Banks and other lenders are beginning to ease their scrutiny of loan applicants, in what the Wall Street Journal calls a "sign of their rising confidence in the housing market." The source cited several examples, including TD Bank's "Right Step" initiative, which allows first-time buyers and those with low to moderate incomes to purchase a home with a down payment of as little as 5 percent.
According to a study cited by the Journal, a greater share of the mortgages being originated by banks today have down payments of less than 10 percent than at any other time in the last five years. This trend is reportedly being driven by the increased availability of private mortgage insurance. Down payment requirements for jumbo loans have also fallen, although they remain higher than the standard for conforming loans, with more banks accepting down payments in the 10 to 15 percent range.

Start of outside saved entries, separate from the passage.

Calculated properties

compound & symmetry & theory & volume [Å^3/atom] \\
\hline
AcScIrO6 & P312 & r2SCAN meta-GGA & 14.6 \\
Sc2GaP & Cmcm & r2SCAN meta-GGA & 19.5 \\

Calculated properties

[r2SCAN+rVV10//rev-vdW-DF2] *SiHN(C(CH3)(NCH3))(CH3) → *Me-amd + *SiH over Ru(10-11), Me-amd: N,N'-dimethylacetamidinate (remark: not checked against measurements): reaction energy (each species adsorbed separately) = -0.63 eV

At the GGA-PBEsol level, intermetallic Nb2MoAu [P4/mmm] shows a bulk resistivity × MFP, directional mean of 8.542 10⁻¹⁶ Ω m², an in-plane ρλ product of 8.933 10⁻¹⁶ Ω m², a Voigt-Reuss-Hill Poisson ratio ν_VRH of 0.372, a longitudinal sound velocity vl (polycrystalline) of 4.946 km/s, a transverse wave speed cT in a polycrystalline solid of 2.230 km/s and a Debye characteristic temperature from elastic data of 292.1 K.

At the GGA-PBEsol level, intermetallic YAl2 [P6/mmm] (-1% (0001) biaxial strain) shows a lowest q = 0 optical phonon frequency ν_opt (minus sign if imaginary) of 150.3 1/cm.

Simulation summary

DFT-r2SCAN predicts that Nb3CrC2N2 (space group P3m1, No. 156) (alternating spin-up and spin-down (0001) planes) has a DOS within ~0.4 eV of E_F of 0.374 states/eV per atom and a largest atomic spin magnetic moment of 2.253 Bohr magnetons.

PBEsol+DMFT gives HfTaCoSi2 (space group I-4m2, No. 119) a maximum long-time d-shell magnetic moment in the paramagnetic phase of 0.475 Bohr magnetons, a largest instantaneous d-shell magnetic moment of 1.494 Bohr magnetons and a ratio of the quasiparticle effective mass to the band mass of 1.328.

MEAM (force field) gives CrCo (space group Pnma, No. 62) (P = 20 GPa) a cell volume per atom of 10 Å³ per atom.

DFT-PBEsol predicts that Li2SnF6 (space group P321, No. 150) (+2% (10-10) biaxial strain) has an average electron effective mass of 0.78 m₀.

When NH2N adsorbed on Ru(10-11) is calculated with optB88-vdW//rev-vdW-DF2 (remark: the same calculation in rev-vdW-DF2 missed its lab check), the formation energy (against NH3(g) and H2(g)) is 0.44 eV.

We ran RPBE//rev-vdW-DF2 on BOC(CH$_3$)(CHC(CH$_3$)(O)) adsorbed on the Mo(110) surface (remark: the same calculation in rev-vdW-DF2 missed its lab check; some starts fell apart, so it may be short-lived) and found that its formation energy (against BH3(g), H2O(g), CH4(g) and H2(g)) is 4.25 eV.

When fluorine substituting for oxygen in amorphous InGaZnO$_4$ with a low density of 4.75 g/cm³ (O site, original bond lengths 1.83 Å (Ga), 2.10 Å (In), 2.21 Å (In), Fermi energy at the CBM, relative to ½F$_2$ and ½O$_2$) is calculated with r2SCAN (remark: a learned potential made the glass; not checked against measurements; one site in one model), the formation energy (charge +1) is -0.68 eV.

We ran rev-vdW-DF2 on CF$_3$ on the (211) surface of iridium (remark: this method missed its lab check) and found that its formation energy (against HF(g), CH4(g) and H2(g)) is 1.73 eV.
Calculated properties

Formula  Symmetry  System  Functional  Remark  Result
La2Ni2In  P4/mbm  +1.2% biaxial strain in the (100) plane  LDA  -  mean density of states in a window of roughly ±0.2 eV centred on E_F 0.668 states/eV per atom; elastic strain energy 1.754 meV per atom; ⟨σ_∥⟩ (tension positive) 1.041 GPa
SrAuBi  P-6m2  -  r²SCAN  -  mean density of states in a window of roughly ±0.2 eV centred on E_F 0.223 states/eV per atom; average Fermi velocity 3.918 10⁵ m/s; G_H 19.74 GPa; aggregate Young's modulus Y (VRH) 51.97 GPa; elastic stiffness coefficient c11 105.6 GPa; elastic stiffness coefficient c12 63.90 GPa
BaGe2Ru2  Fddd  +3% biaxial strain parallel to (010), zero out-of-plane strain  GGA-PBEsol  -  mean density of states in a window of roughly ±0.2 eV centred on E_F 0.303 states/eV per atom; elastic strain energy 25.48 meV per atom; ⟨σ_∥⟩ (tension positive) 6.143 GPa
Ge2Pd2Y  P4/nmm  -  HSE  -  mean density of states in a window of roughly ±0.2 eV centred on E_F 0.399 states/eV per atom
CoFeMn2Ni2  P3m1  -  GGA-PBEsol  -  mean density of states in a window of roughly ±0.2 eV centred on E_F 1.454 states/eV per atom; spin polarisation near the Fermi level -23.47 %; largest on-site spin moment 3.096 μB
CuLaPd  P-62m  -  optPBE-vdW  -  mean density of states in a window of roughly ±0.2 eV centred on E_F 0.554 states/eV per atom
Y3O2  R-3m  on the lattice of Y3N2  r²SCAN+rVV10  doubtful: the average over energy may be far from the value at the Fermi level itself, and can even change the other way  mean density of states in a window of roughly ±0.2 eV centred on E_F 0.711 states/eV per atom
NiAu8  I4/mmm  +1% uniaxial strain along [100]  BEEF-vdW  -  mean density of states in a window of roughly ±0.2 eV centred on E_F 0.382 states/eV per atom
CeORuSb  P4/nmm  in the CeRuAsO lattice  GGA-PBEsol  -  mean density of states in a window of roughly ±0.2 eV centred on E_F 1.234 states/eV per atom; spin polarisation near the Fermi level 36.08 %; G_H 63.75 GPa; aggregate Young's modulus Y (VRH) 169.6 GPa; elastic stiffness coefficient c11 257.5 GPa; elastic stiffness coefficient c12 157.2 GPa
Au4Hg3  Immm  -  GGA-PBEsol  -  mean density of states in a window of roughly ±0.2 eV centred on E_F 0.293 states/eV per atom
Pt2CoAl2  I4/mmm  on the lattice of Ru2CoAl2  optB86b-vdW  -  mean density of states in a window of roughly ±0.2 eV centred on E_F 0.925 states/eV per atom; spin polarisation near the Fermi level -69.64 %; largest on-site spin moment 1.529 μB
WRuCoSi3  Pmm2  -  vdW-DF-cx  -  mean density of states in a window of roughly ±0.2 eV centred on E_F 0.438 states/eV per atom
Co2TaY2  Immm  (001) in-plane biaxial strain of -1.5%  SOGGA  -  mean density of states in a window of roughly ±0.2 eV centred on E_F 0.920 states/eV per atom; elastic strain energy 6.414 meV per atom; ⟨σ_∥⟩ (tension positive) -3.658 GPa
Sc2IrCoGa4  Amm2  -  LDA  -  mean density of states in a window of roughly ±0.2 eV centred on E_F 0.692 states/eV per atom
PtCo4Ni3  Pmm2  +2% biaxial strain in the (010) plane, other dimensions held  GGA-PBEsol  -  mean density of states in a window of roughly ±0.2 eV centred on E_F 1.201 states/eV per atom; spin polarisation near the Fermi level -71.77 %; largest on-site spin moment 1.795 μB; elastic strain energy 13.97 meV per atom; ⟨σ_∥⟩ (tension positive) 9.398 GPa
ordered W0.5Mo0.5IrRu2  Amm2  in the WMoIr2Co4 lattice  GGA-PBEsol  -  mean density of states in a window of roughly ±0.2 eV centred on E_F 0.562 states/eV per atom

| Compound | Symmetry | System | Theory | Remark | E_form [eV] |
|---|---|---|---|---|---|
| calcite-type manganese carbonate | - | neutral interstitial F (F(i)), 40-atom cell, from the pure elements | r²SCAN | - | -0.75 |
| Sn2GeSiO8 | #47 | neutral Ge-on-Sn antisite defect (Ge(Sn)) (site 1 of 2), 24-atom cell, from the pure elements | MACE-MPA-0 (machine-learned potential) | - | 0.03 |
| In2Al4N5P | #156 | neutral missing Al atom (v(Al)) (site 4 of 4), 36-atom cell, from the pure elements | PET-OMat-S (machine-learned potential) | - | 1.97 |
| Ga3Al3P2As4 | #156 | neutral missing P atom (v(P)) (next to 1 Al and 3 Ga), 36-atom cell, from the pure elements | PET-OMat-S (machine-learned potential) | - | 3.27 |
| Th2Co17 | R-3m | neutral Co vacancy (site 3 of 4), 38-atom cell, Co-rich | GGA-PBEsol | - | 1.71 |
| La3Al3N2O6 | #8 | neutral missing Al atom (v(Al)) (3-fold site), 28-atom cell, from the pure elements | PBE+D3 | doubtful: it includes the strain energy of another functional's geometry | 8.14 |
| C15 SrPt2 | - | neutral missing Pt atom (v(Pt)), 24-atom cell, Pt-rich | optB88-vdW | doubtful: it includes the strain energy of another functional's geometry | 2.32 |
| GeSb2Se4 | R-3m | neutral Ge vacancy, 28-atom cell, from the pure elements | GGA-PBEsol | doubtful | 1.03 |
| CuAu-ordered GaP0.5As0.5 | - | neutral missing As atom (v(As)), 32-atom cell, from the pure elements | GGA-PBEsol | - | 3.10 |
| Al2CTe | #160 | neutral missing C atom (v(C)), 28-atom cell, from the pure elements | PET-OMat-S (machine-learned potential) | - | 0.67 |
| Ga2Al2PAs3 | #1 | neutral Ga-on-As antisite defect (Ga(As)) (site 3 of 3), 32-atom cell, from the pure elements | PET-OMat-S (machine-learned potential) | - | 2.72 |
| HfSnSe4 | #164 | neutral Hf-on-Sn antisite defect (Hf(Sn)), 24-atom cell, from the pure elements | GGA-PBE | doubtful: it includes the strain energy of another functional's geometry | -2.81 |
Calculated properties

Within DFT (LDA), Mg$_{2}$HgSe$_{3}$(010) (Cc) (19.1 Å thick film) is found to have a calculated smallest direct gap of 1.317 eV.
Mg$_{2}$HgZnS$_{4}$(11$\bar{2}$0) (P3m1) (6.0 Å thick film) was studied in DFT-HSE06, where its calculated smallest direct gap equals 3.175 eV.
Within PBEsol+D3(BJ), a (11$\bar{2}$0)-cut slab of BeZnS$_{2}$ (~7 Å slab cut parallel to {110} of the cubic parent structure, with Se occupying the outermost S sites) is found to have a calculated smallest direct gap of 3.193 eV.
Within DFT-HSE06, MgAl$_{2}$GeN$_{4}$(100) (I$\bar{4}$2m) (4.5 Å thick film) is found to have a calculated smallest direct gap of 0.174 eV.
Hg2Zn2S3Se (Cm) was studied in WC, where its calculated smallest direct gap equals 0.500 eV.
Within HISS, a two-dimensional crystal of SiP (R$\bar{3}$m) (number of layers: 1) is found to have a calculated smallest direct gap of 3.553 eV. When bulk SiP (Cmc21) is measured, the band gap is 1.71 eV.
Nb$_{3}$TeCl$_{7}$ (P$\bar{3}$m1) was studied in HSE06+D3(BJ), where its calculated smallest direct gap equals 1.574 eV and its direction-averaged hole mass m$_{h}$ (harmonic mean) equals 2.400 m_0.
Within DFT-HSE06, Cs$_{2}$VOF$_{5}$(100) (I4mm) (12.4 Å thick film) (remark: doubtful: the run may have ended in a false, metastable or unconverged electronic or spin state) is found to have a calculated smallest direct gap of 4.590 eV.
Within PBEsol+D3, a (001)-cut slab of CsAgCl$_{2}$ (roughly 11 angstroms thick) is found to have a calculated smallest direct gap of 2.983 eV.
The (110) surface of anatase HfO2 (I41/amd) (4.2 Å film) was studied in DFT-r2SCAN, where its calculated smallest direct gap equals 3.431 eV. Measurements on bulk HfO2 (phase not stated) find a smallest direct gap of 5.9 eV.
WMoS$_{2}$Se$_{2}$ (Pmc2$_{1}$) was studied in HSE06+D3(BJ), where its calculated smallest direct gap equals 1.862 eV and its direction-averaged hole mass m$_{h}$ (harmonic mean) equals 0.766 m_0. In experiments on WMoS2Se2 (alloy, P63/mmc), the optical gap is 1.74 eV (nanostructure, UV-Vis absorbance).
Gd2S3-type Y$_{2}$O$_{3}$(001) (6.4 Å thick film) was studied in HSEsol, where its calculated smallest direct gap equals 4.921 eV. Experiment gives bulk Y2O3 (Ia-3) a band gap of 5.6 eV (approximate).
The (10-10) surface of Na6OTe2 (P-3m1) (17.6 Å film) was studied in HSE12s, where its calculated smallest direct gap equals 2.063 eV.
The (110) surface of Ag2ClBr (I-42d) (6.4 Å film) was studied in DFT-HSE06, where its calculated smallest direct gap equals 3.119 eV.
Within DFT-PBEsol, a two-dimensional crystal of Ge$_{2}$Si$_{10}$H$_{3}$ (outermost H replaced by Br) is found to have a calculated smallest direct gap of 0.889 eV.
alpha-UO$_{3}$(10$\bar{1}$0) (P$\bar{3}$m1) (16.3 Å thick film) was studied in r2SCAN+D3(BJ), where its calculated smallest direct gap equals 2.005 eV. In experiments on bulk UO3 (P21), the band gap is 2.17 eV (experimental value quoted from Idriss).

Computed values

Cd on C's site in C (Fd-3m) (charge -2) was studied in HSE06 (partly with r²SCAN force constants) + T-matrix (remark: not checked against measurements; from a small supercell, whose images affect the defect strongly), where its resonant frequency of phonon–defect scattering equals 5.9 THz.
Within transition-state theory on ωB97M-V//r²SCAN+rVV10, the reaction Hf(NMe2)4 → HfC8H24N4(H)* (in which the surface's O-H bond parts, with what it took from the surface in brackets; Hf(NMe2)4 = tetrakis(dimethylamido)hafnium) at a full inhibitor layer of trichloro(propyl)silane (bound by Si(nPr)Cl3 + H* → SiC3H7Cl2* + HCl; 2.5 per nm²), less one molecule per cell, on amorphous HfO₂ surface with an OH density of 6.7 nm⁻² (1.19 nm² supercell, gas pressure 10 Pa) (remark: not checked against measurements; a product has no bond to the surface, and might desorb; one patch of a glass that a learned potential made; the product can fall back, so it assumes a further step that takes 1 s; with estimated vibrations) is found to have a log10(r_net / s⁻¹) per site at 150 °C, competing reactions neglected of -9.1, a log10(r_net / s⁻¹) per site at 250 °C, competing reactions neglected of -11.4 and a log10(r_net / s⁻¹) per site at 350 °C, competing reactions neglected of -12.9.
Within DFT (PBEsol), the cadmium impurity atom on the (111) facet of Ni (Fm3̄m) (hcp-site cadmium adatoms on the 11.3 Å wide terraces of non-reconstructed vicinal (332), spaced 7.3 Å apart parallel to the close-packed B step with triangular microfacets) (remark: converged only to about 0.04 eV) is found to have a change in work function (Φ − Φ_clean) of -0.60 eV.
Within HSE06-D3(BJ)//r²SCAN+rVV10 with a ωB97M-V cluster correction, the reaction O-SiH(NMe2)2* + OH → O-Si(NMe2)2* + H2O (hydrogen abstraction by a radical; following O-H* + SiH(NMe2)3 → O-SiH(NMe2)2* + HNMe2; the grafted Si is bonded to one O of the surface) on α-cristobalite SiO₂(101) with a single-silanol density of 4.9 nm⁻² (computational cell spanning 1.63 nm^2) (remark: not checked against measurements) is found to have an E(separated products) − E(separated reactants) of -0.99 eV, a ΔE (separated reactants → adsorbed products, before desorption) of -1.16 eV and an energy cost of releasing the product molecule from the surface into the gas phase of 0.18 eV.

A report from Goldman Sachs suggests that new home sales could reach 800,000 by 2017 if lenders continue to ease credit standards for loan applicants. That would be almost double the 430,000 sales recorded last year. Analysts at the Urban Institute have estimated that if credit standards had been loosened to 2001 levels, as many as 200,000 more mortgages would have been originated in 2012.
The Journal explains that credit standards are being loosened largely as a result of banks' need to attract new customers as refinancing activity continues to decline. However, even with the economy improving, lenders still need to be attentive to risk.
Some borrowers, such as those who are self-employed, can have trouble providing lenders with adequate documentation of their income. In these instances, it can be beneficial to have alternative data sources to draw on during a credit risk assessment.